ISIL's efforts to establish itself in Jordan have been thwarted. Raqqa Media Center of the Islamic State group / AP
ISIL's efforts to establish itself in Jordan have been thwarted. Raqqa Media Center of the Islamic State group / AP

ISIL militants have launched a losing war on Jordan



March 1 will be a date to remember in the fight against extremism. That date marks the day the war on ISIL hit home for Jordan.

That evening, a battle broke out as Jordanian security services attempted to arrest an ISIL sleeper cell in the northern city of Irbid.

Several hours of gun-battles resulted in the killing of one police officer, seven ISIL militants and the arrest of 13 jihadists.

In its initial findings, Jordanian police say the ISIL cell was “plotting attacks against civilian and military sites” and sought to “destabilise national security”.

Jordan has since ordered a media blackout on the case to protect continuing investigations.

But one thing remains clear: ISIL has launched a war on Jordan it is destined to lose. While ISIL expanded its territory in Syria and Iraq, Jordan has spent the past two years tightening its security at home, staying several steps ahead of the jihadist group to prevent infiltration from outside or support from within.

Since mid-2014, Jordan has been implementing a “shoot-first” policy towards unknown groups or people attempting to storm the border from Syria. The policy has been relatively successful – preventing over 15 breaches of the border and resulting in the killing of over 20 militants.

Reportedly the kingdom is taking its security one step further, building more security watch towers and installing sensor technology, laying the groundwork for an eventual security fence expected to cover much of the Jordanian-Syrian border.

Jordan has even taken a new approach. In March 2015, faced with the prospect of thousands of Syrians fleeing from ISIL-controlled areas such as Al Riqqa into the kingdom, Jordan altered its four-year open border policy.

Rather than bringing refugees of all stripes into the country, Jordan began screening and processing refugees in the desert no-man’s land along the Jordan and Syria border, running extensive background checks before any Syrian refugee sets foot on Jordanian soil.

As of this March, more than 15,000 Syrians remained in the camp, with 40-100 allowed entry into Jordan each day. The move may not have been good publicity, but it was effective.

Syrians no longer flood the borders. Jordan has eliminated the possibility of front-door infiltration by ISIL. Amman now knows the identity, origin and background of each and every Syrian entering Jordan.

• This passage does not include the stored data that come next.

DFT (PBEsol) gives anatase-type TiO$_{2}$ ((112) film at -0.5% biaxial strain, space group C2/c, the ideal anatase cell's axes a ≤ b) (remark: the same calculation in PBEsol on the r2SCAN+rVV10 structure missed its lab check) an optical dielectric constant along the a axis of 6.86, an ε$_{∞}$ (E ∥ b) of 6.86 and an optical permittivity ε$_{∞}$ along c of 6.27.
First-principles data

We ran PBEsol on rhombohedral scandium(III) sulfide [R-3, rhombohedral] (at a pressure of 2 GPa) and found that its volume is 20.4 Å³ per atom.

When tetragonal InBN2 [P-4m2, tetragonal] is calculated with LDA, the volume is 9.8 Å³ per atom.

We ran MACE-MPA-0 (machine-learned potential) on Nb3Co2Cu [P-3m1] (-1% uniaxial strain along [11-20]) and found that its volume is 14.5 Å³ per atom.

We ran PBEsol on rhombohedral BaAl2As2 [R-3m, rhombohedral] and found that its volume is 25.9 Å³ per atom.

When RbLiCaSe2 [I-4m2] is calculated with PBEsol, the volume is 29.8 Å³ per atom.

When rhombohedral In3AlAs4 [R3m, rhombohedral] is calculated with PET-OMAD-S (machine-learned potential), the volume is 26.9 Å³ per atom.

We ran MACE-MPA-0 (machine-learned potential) on GaAlAsSb [Pmm2] (-2.4% biaxial strain in the (001) plane) and found that its volume is 25.9 Å³ per atom.

When rhombohedral Ta2Nb5 [R-3m, rhombohedral] is calculated with BEEF-vdW, the volume is 18.3 Å³ per atom.

When LiPd2In [Fm-3m] is calculated with HSE06, the volume is 15.7 Å³ per atom.

When rhombohedral Ag2Ga2S3Se [R3m, rhombohedral] is calculated with BEEF-vdW, the volume is 26.2 Å³ per atom.

We ran PBEsol on tetragonal Cs2PoBrCl5 [I4mm, tetragonal] and found that its volume is 33.2 Å³ per atom.

We ran HSE06 on trigonal SiGe4C [P3m1, trigonal] (under uniaxial strain of +2.25% in the [1-100] direction) and found that its volume is 18.9 Å³ per atom.

When orthorhombic Li4CuNBrCl [Imm2, orthorhombic] is calculated with r2SCAN, the volume is 16.4 Å³ per atom.

When rhombohedral Mg2STe [R3m, rhombohedral] ((0001) in-plane biaxial strain of +3%) is calculated with r2SCAN, the volume is 28.8 Å³ per atom.

When L10 VPt ((001) in-plane biaxial strain of -2%) is calculated with r2SCAN-L, the volume is 13.9 Å³ per atom. Measurements on unstrained VPt (P4/mmm) find a volume of 14.08 Å³/atom (diffraction).

We ran PBEsol on beta-cristobalite silica [I-42d, tetragonal] ((110) in-plane biaxial strain of +1.5%) and found that its volume is 15.6 Å³ per atom. Experimentally, unstrained SiO2 (P3121) has a volume of 12.58 Å³/atom (diffraction).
C₇H₆N₄Te [P1̄, #2] by DD-RSH-CAM → calculated direct gap Eg,dir 3.834 eV
Ba₂OTe [P4/nmm, #129], -2% biaxial strain parallel to (001) by SCAN0 → calculated direct gap Eg,dir 3.498 eV, median of the optical transition energies 7.478 eV [observed: unstrained Ba2OTe (P4/nmm): optical gap = 3.0 eV (approximate value)]
LiIn2Se3I [Cm] by HSE12s → calculated direct gap Eg,dir 2.322 eV
Na2Ba2UO2S4 [P-1], +4.5% biaxial strain in the (001) plane by hybrid DFT (HSE06) → calculated direct gap Eg,dir 2.695 eV
ordered Si₀.₅Ge₀.₅ [P3m1, #156] by DFT (PBEsol) → calculated direct gap Eg,dir 0.646 eV
Sb2SSe2 [P-3m1] by HLE16 → calculated direct gap Eg,dir 0.684 eV [observed: Sb2SSe2 (alloy, Pnma): band gap = 1.25 eV (nanostructure, optical absorption)]
Bi₂Te₃O₁₀ [C2/c, #15], -0.75% biaxial strain parallel to (001) by hybrid DFT (HSE06) → calculated direct gap Eg,dir 4.065 eV
C16H10ZnN4O2 [P-1] by rVV10 → calculated direct gap Eg,dir 2.403 eV
Cu₂HgGeSe₃Te [Cm, #8], [010] axis strained uniaxially by +3.6% by hybrid DFT (HSE06) (remark: doubtful) → calculated direct gap Eg,dir 0.284 eV
SnSi3O8 [Cmmm] by DFT (r2SCAN) → calculated direct gap Eg,dir 4.172 eV
uranium oxide UO₃ [P6/mmm, #191] by HISS → calculated direct gap Eg,dir 2.507 eV, median of the optical transition energies 5.952 eV [observed: UO3 (P21): band gap = 2.17 eV (experimental value quoted from Idriss)]
Mg₃Zn₃S₄Se₂ [P3m1, #156], [11̄00] axis strained uniaxially by -1% by hybrid DFT (HSE06) → calculated direct gap Eg,dir 3.038 eV, harmonic mean of the directional hole effective masses 0.511 m₀, E_strain 0.519 meV atom⁻¹, stress along the uniaxial loading direction (positive for tension) -0.676 GPa
CsSrP [P4/nmm] by r²SCAN+D4 → calculated direct gap Eg,dir 1.821 eV
yttrium iodide YI₃, ultrathin sheet, at the lattice parameters of NpI₃ by hybrid DFT (HSE06) → calculated direct gap Eg,dir 2.938 eV, harmonic mean of the directional hole effective masses 0.644 m₀
antiperovskite Sr₃GeO [Pnma, #62], at 6 GPa by DFT (PBEsol) (remark: doubtful: the gap is so narrow that the bands may be crossed or inverted) → calculated direct gap Eg,dir 0.076 eV
Zr₄O₄TeS₃ [I4mm, #107] by DFT (LDA) → calculated direct gap Eg,dir 0.900 eV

Jordan has also stayed ahead of ISIL by cutting off any potential jihadist threat at home.

In December 2015, months before the Irbid clashes, Jordan jailed Abu Mohammed Al Tahawi, the most influential salafi jihadist cleric in northern Jordan and most ardent ISIL supporter in the kingdom.

In jailing Tahawi, Jordan neutralised ISIL’s most charismatic advocate and left many hard-line salafist jihadists leaderless.

But Jordan’s crackdown is not limited to clerics and ideologues. Jordan has jailed over 200 jihadist sympathisers since late 2014, many of them aligned with ISIL, for acts ranging from gun smuggling to mere Facebook pledges of allegiance to the group.

Meanwhile, Jordan has allowed salafists and jihadists critical of ISIL “room to speak”– provided they denounce ISIL and do not harm public security or incite violence.

ISIL will be hard pressed to establish a new cell let alone a branch in Jordan when potential foot-soldiers and leaders are behind bars. The presence of anti-ISIL clerics not only in Jordan’s mosques, but within the salafist community, provides little fertile ground for the group to grow.

Yet tightened security and savvy intelligence gathering alone will not make Jordan immune to ISIL attacks. Alleged ISIL affiliate Yarmouk Martyrs Brigade is inching close to Jordan’s borders.

There will be future attempts. There may even be future casualties. But March 1 will remain the day ISIL fired the first shot in a losing war.